|Elliott Sound Products||Project 160|
Every so often, you'll find a need for a low power amplifier. It usually won't need to be anything special, but it will usually have to be cheap and easy to build. Uses range from signal tracers, workshop monitor amps (to listen to distortion residuals for example), or just a simple project for the fun of it. The National Semiconductor LM386, LM380 and LM384 ICs have been with us for a long time, and are well suited to simple projects that can be up and running in an afternoon.
None are anything special, and they are fairly low power (the LM386 is only rated for 300mW into 8 ohms). Distortion is acceptable at around 0.2% (at 125mW for the LM386, or at 2W for the LM380). These are certainly not hi-fi by any stretch of the imagination, but they are fine for a utility amplifier where a bit of distortion is unlikely to be a deal-breaker. The LM384 can (allegedly) provide up to 5W, but don't count on it.
There's no doubt that a small amp with similar performance can be made using an opamp and a couple of transistors, but the total cost and component count will be a great deal higher than will be the case with one of these ICs. There is (of course) a down side, and that's the heatsink needed for the LM380/384. They can be run without a heatsink, but only for low power output, and care is needed to ensure the IC doesn't overheat. The LM380/384 have over-temperature shutdown, but don't count on it.

**Things to do:**
a: Using the article on low power amplifier ICs, give short answers to the following.
(i) What power is the LM386 rated for into 8 ohms?
(ii) At what output power is the LM380's distortion given as around 0.2%?
(iii) Which kind of shutdown do the LM380/384 have?
b: Decide whether each statement below agrees with the article on low power amplifier ICs. Reply yes or no to each, and quote the words that settle it.
(i) The three National Semiconductor ICs are recent arrivals.
(ii) The article regards these ICs as fine for a utility amplifier.
(iii) Building a similar small amp from an opamp and a couple of transistors would cost less in total than using one of these ICs.

**Provided information:**
Computed values

1. substrate-free ultrathin film of anatase-type TiO2 (parent space group I41/amd, (001) orientation, 8 cation layers), pristine surface: HSE06 on r2SCAN+rVV10 geometries (remark: this method missed its lab check; the k-mesh can miss a band edge) ionisation energy (from the bulk band edge, mean of both faces) 7.93 eV
2. free-standing (110) film of 10 cation layers cut from zinc blende (F-43m) AlN, indexed with a = 4.4 Å, b = 4.4 Å, c = 4.4 Å, (2×2) slab, each surface with 3 adsorbed HF per 54 Å²: one-shot HSE06 on r2SCAN+rVV10 orbitals and geometries (remark: not checked against measurements; sensitive to the arrangement of H; the k-mesh can miss a band edge) ionisation energy (mean of both faces) 7.66 eV, electron affinity (mean of both faces) 3.83 eV, calculated band gap (counting any surface states) 3.83 eV
3. free-standing (001) slab of polar orthorhombic (Pca21) ZrO2 with 6 cation layers, uncapped film with its in-plane lattice relaxed, polar direction c, areas of the unrelaxed cut, sides named by that cut's polarization: one-shot HSE06 on r2SCAN+rVV10 orbitals and geometries (remark: not checked against measurements; the film left that phase as it relaxed, and what it became depends on the search; the k-mesh can miss a band edge) ionisation energy (polarization's positive face) 9.05 eV, ionisation energy (polarization's negative face) 9.04 eV, electron affinity (polarization's positive face) 3.18 eV, electron affinity (polarization's negative face) 3.18 eV, calculated band gap (counting any surface states) 5.86 eV
4. free-standing (001) slab of polar orthorhombic (Pca21) HfO2 with 6 cation layers, polar axis along c, 1 × (O → 2 F) per face per 26 Å² cell, face polarity as cut: r2SCAN+rVV10 (remark: not checked against measurements; the film left that phase as it relaxed, and what it became depends on the search; the k-mesh can miss a band edge) ionisation energy (polarization's positive face) 7.70 eV, ionisation energy (polarization's negative face) 7.84 eV, electron affinity (polarization's positive face) 3.39 eV, electron affinity (polarization's negative face) 3.52 eV, calculated band gap (counting any surface states) 4.32 eV
5. a free-standing (110) film of 8 cation layers cut from polar orthorhombic (Pca21) Hf0.5Zr0.5O2, polar axis c, Hf and Zr in alternate planes, with 1 HF taken up on each face per 37 Å² cell: r2SCAN+rVV10 (remark: not checked against measurements; sensitive to the arrangement of H; the k-mesh can miss a band edge) ionisation energy (mean of both faces) 7.46 eV, electron affinity (mean of both faces) 2.97 eV, calculated band gap (counting any surface states) 4.49 eV
6. free-standing (100) film of 6 cation layers cut from body-centred tetragonal (P42/mnm) GaN, indexed with a = 5.5 Å, b = 5.5 Å, c = 3.2 Å, (2×1) slab, each surface with 2 adsorbed HF per 35 Å²: r2SCAN+rVV10 (remark: not checked against measurements; sensitive to the arrangement of H; the k-mesh can miss a band edge) ionisation energy (mean of both faces) 8.17 eV, electron affinity (mean of both faces) 5.59 eV, calculated band gap (counting any surface states) 2.57 eV
7. freestanding Ga2O3 membrane with (100) faces and 6 cation layers, taken from the β polymorph (C2/m), indexed with a = 12.2 Å, b = 3.0 Å, c = 5.8 Å, (2×1) slab, each surface with 2 adsorbed NH3 per 35 Å²: one-shot HSE06 on r2SCAN+rVV10 orbitals and geometries (remark: not checked against measurements; some molecules are loosely bound and turn easily; sensitive to the arrangement of H; the k-mesh can miss a band edge) ionisation energy (mean of both faces) 6.04 eV, electron affinity (mean of both faces) 1.94 eV, calculated band gap (counting any surface states) 4.09 eV
8. free-standing (100) slab of polar orthorhombic (Pca21) ZrO2 with 6 cation layers, polar axis [001], bare (1×2) slab, 2 Al on Zr sites and 1 oxygen vacancy per 51 Å², dopants in the topmost cation layer: r2SCAN+rVV10 (remark: not checked against measurements; the k-mesh can miss a band edge) ionisation energy (face near the dopants) 7.90 eV, ionisation energy (far face) 7.37 eV, electron affinity (face near the dopants) 4.09 eV, electron affinity (far face) 3.57 eV, calculated band gap (counting any surface states) 3.81 eV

DFT results

We ran WC on hafnium disilicide (HfSi2) (Immm) and found that its DOS within ~0.2 eV of E_F is 0.559 states/eV per atom and its mean carrier speed at the Fermi energy is 5.811 10⁵ m/s.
First-principles data

Fe5Ga2Ge (I4/mmm, no. 139) by SevenNet-0 (machine-learned potential) → E_f -0.1 eV per atom
VAg2 (Immm, no. 71) by PBEsol+SOC (remark: not the ground state; doubtful) → calculated band gap Eg 0.0 eV
Ba3Al2GeSi (C2/m, no. 12) by optPBE-vdW → V/N 32 A^3/atom
ordered GaP0.6As0.4 (C2, no. 5), -1% biaxial strain in the (010) plane by GFN1-xTB (tight binding) → V/N 23 A^3/atom
SrPb2SnTe3S (Pm, no. 6), +1% uniaxial strain along [100] by LAK → calculated band gap Eg 1.0 eV
CaAg2SnS4 (I222) by DFT-HSE06 → V/N 24 A^3/atom
K4Cd4As2BiSb (I4mm, no. 107) by HSEsol → calculated band gap Eg 0.5 eV
Sr2Ir2Al7Cd (P2/m, no. 10) by DFT-PBEsol (remark: without LO-TO splitting) → highest-frequency Γ mode without LO–TO splitting 467 cm⁻¹
Hf4CuNi3Ge8 (I-42m) by DFT-r2SCAN → mass per unit volume 10.08 g/cm³, mean nearest-neighbour distance 2.555 angstrom, cell length a 5.356 angstrom, c 17.63 angstrom, average Ni-site bond length (8 nearest neighbors) 2.530 angstrom
Li4TiS4 (I-42m, no. 121) by DFT-PBEsol → V/N 20 A^3/atom
Nb5Ir (Cmmm, no. 65), at 4 GPa by DFT-r2SCAN → V/N 17 A^3/atom
Mg2SnHgSe4 (C2/m, no. 12) by MS1 (remark: doubtful: it includes the strain energy of another functional's geometry) → E_f -0.7 eV per atom
ZnRuPd6 (P4/mmm) by DFT-r2SCAN (remark: doubtful: the run may have ended in a false, metastable or unconverged electronic or spin state) → magnetic moment per atom 0.0 μB/atom
Li2SiSe3 (Cc, no. 9) by AK13 (remark: doubtful) → orientationally averaged effective hole mass (harmonic average) 2.143 mₑ
sulfur (Cmcm, no. 63), at 1.5 GPa by HSE06+D3 → calculated band gap Eg 1.8 eV [observed: S (Fddd) at ambient pressure: band gap 2.5 eV]
lithium aluminum oxide (P63/mmc, no. 194), at 12 GPa by GLLB-SC → orientationally averaged effective hole mass (harmonic average) 1.397 mₑ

First-principles data

Task: estimate the DFT (r2SCAN) result for NbMnSn4 [P6222].
Answer: quadrupole coupling size (Mn) 51.6 MHz and highest NQR line (Mn) 15.4 MHz

Task: estimate the r2SCAN+rVV10 result for RbLi2TaSe4 [Ama2].
Answer: quadrupole coupling size (Ta) 563 MHz and highest NQR line (Ta) 116 MHz

Q: What does r2SCAN+rVV10 give for RbCrP2Se4S3 [C2]?
A: The quadrupole coupling size (Cr) is 1.52 MHz, the highest NQR line (Cr) is 0.760 MHz, the field gradient Vzz (P) is 3.24 ×10²¹ V/m² and the field gradient's asymmetry (P) is 0.19.

Task: estimate the r2SCAN+rVV10 result for La2CoGaSb [P4/mmm].
Answer: quadrupole coupling size (Co) 152 MHz, highest NQR line (Co) 32.5 MHz, field gradient Vzz (Ga) -26.1 ×10²¹ V/m², field gradient's asymmetry (Ga) 0.00, quadrupole coupling size (Ga) 108 MHz and highest NQR line (Ga) 54.0 MHz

ordered BaSr0.5Ca3.5Cd (space group I4mm) by GGA-PBEsol -> energy of formation -0.1 eV per atom
ordered Y3Al0.5Ga0.5N (space group Fm-3m) by MACE-MPA-0 (machine-learned potential) -> energy of formation -1.0 eV per atom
Simulation summary

Task: estimate the DFT (PBEsol) result for monoclinic BaGaSnSb3(010) [P2_1/m] (4.5 Å thick).
Answer: calculated band-gap energy 0.43 eV

Task: estimate the r²SCAN+SOC result for orthorhombic HfRhSi(001) [Pnma] (11.1 Å thick).
Answer: calculated band-gap energy 0.00 eV

Q: What does DFT (r2SCAN) give for the (101) surface of V5MoMn4 [P4/mmm] (8.5 Å film)?
A: The calculated band-gap energy is 0.00 eV.

Q: What does DFT (PBEsol) give for tetragonal Cd4SSe2Te(100) [I-42m] (6.1 Å thick)?
A: The calculated band-gap energy is 2.09 eV.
Calculations on Bi3SbS3Te3 (Pm) with r2SCAN+D3(BJ)-ATM yield a volume of 30.3 Å³/atom. With vdW-DF-cx, we obtain for Sr₂AlTaO₆ (strontium aluminum tantalate) (#87) a computed band gap of 3.63 eV. Calculations on Sn₂O₃ (tin sesquioxide) (#14) (biaxial ε_∥ = -1.5%, (001) plane) with r2SCAN+D3(BJ) yield a volume of 13.6 Å³/atom. Calculations on Na₂Pb₂S₃ (#12) with LC-ωPBE yield a computed smallest direct gap of 6.242 eV.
ωB97X-D3(BJ) run on gas-phase abstraction reaction of H atoms with YCl3 to give YCl2 and HCl finished: Hirshfeld charge q(Y) in the first product = 0.60 e, newly formed H–Cl bond distance in product 2 = 1.28 angstrom, Mayer bond order of the new H-Cl bond in the second product = 0.99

Computed values

When a dangling bond on a Si atom with two Si-Ge bonds and one Si-Si bond near the interface of a HfO₂/SiO₂ gate stack on Si₀.₇₅Ge₀.₂₅(001) pseudomorphically strained to Si (0.6 Å into the Si0.75Ge0.25 from interface 4, the lower (001) face of Si0.75Ge0.25 against SiO2, total charge 0, reaction: Si-H + NH3 → Si-NH2 + H2) is calculated with r2SCAN meta-GGA (remark: one path at one site in one model; the bonds that change differ from those named; an end point may not be fully relaxed; more than one step, with one saddle converged; not checked against measurements), the energy of the transition state relative to the neutral passivated site alone and NH3 in the gas is 1.63 eV.
We ran HSE06 hybrid DFT on a Si dangling bond back-bonded to three O atoms near the interface of SiO₂ on the polar (0001) and (000-1) faces of 4H-SiC (4.6 Å into the amorphous SiO2 from interface 1, the Si face, (0001), of 4H-SiC against SiO2, total charge 0, reaction: Si-H + NH3 → Si-NH2 + H2) (remark: one path at one site in one model; an end point may not be fully relaxed; more than one step, with one saddle converged; not checked against measurements) and found that its energy of the transition state relative to the neutral passivated site alone and NH3 in the gas is 2.14 eV.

**Exercise responses:**
a:
(i) 300mW
(ii) 2W
(iii) Over-temperature shutdown

b:
(i) No: "have been with us for a long time"
(ii) Yes: "they are fine for a utility amplifier"
(iii) No: "the total cost and component count will be a great deal higher"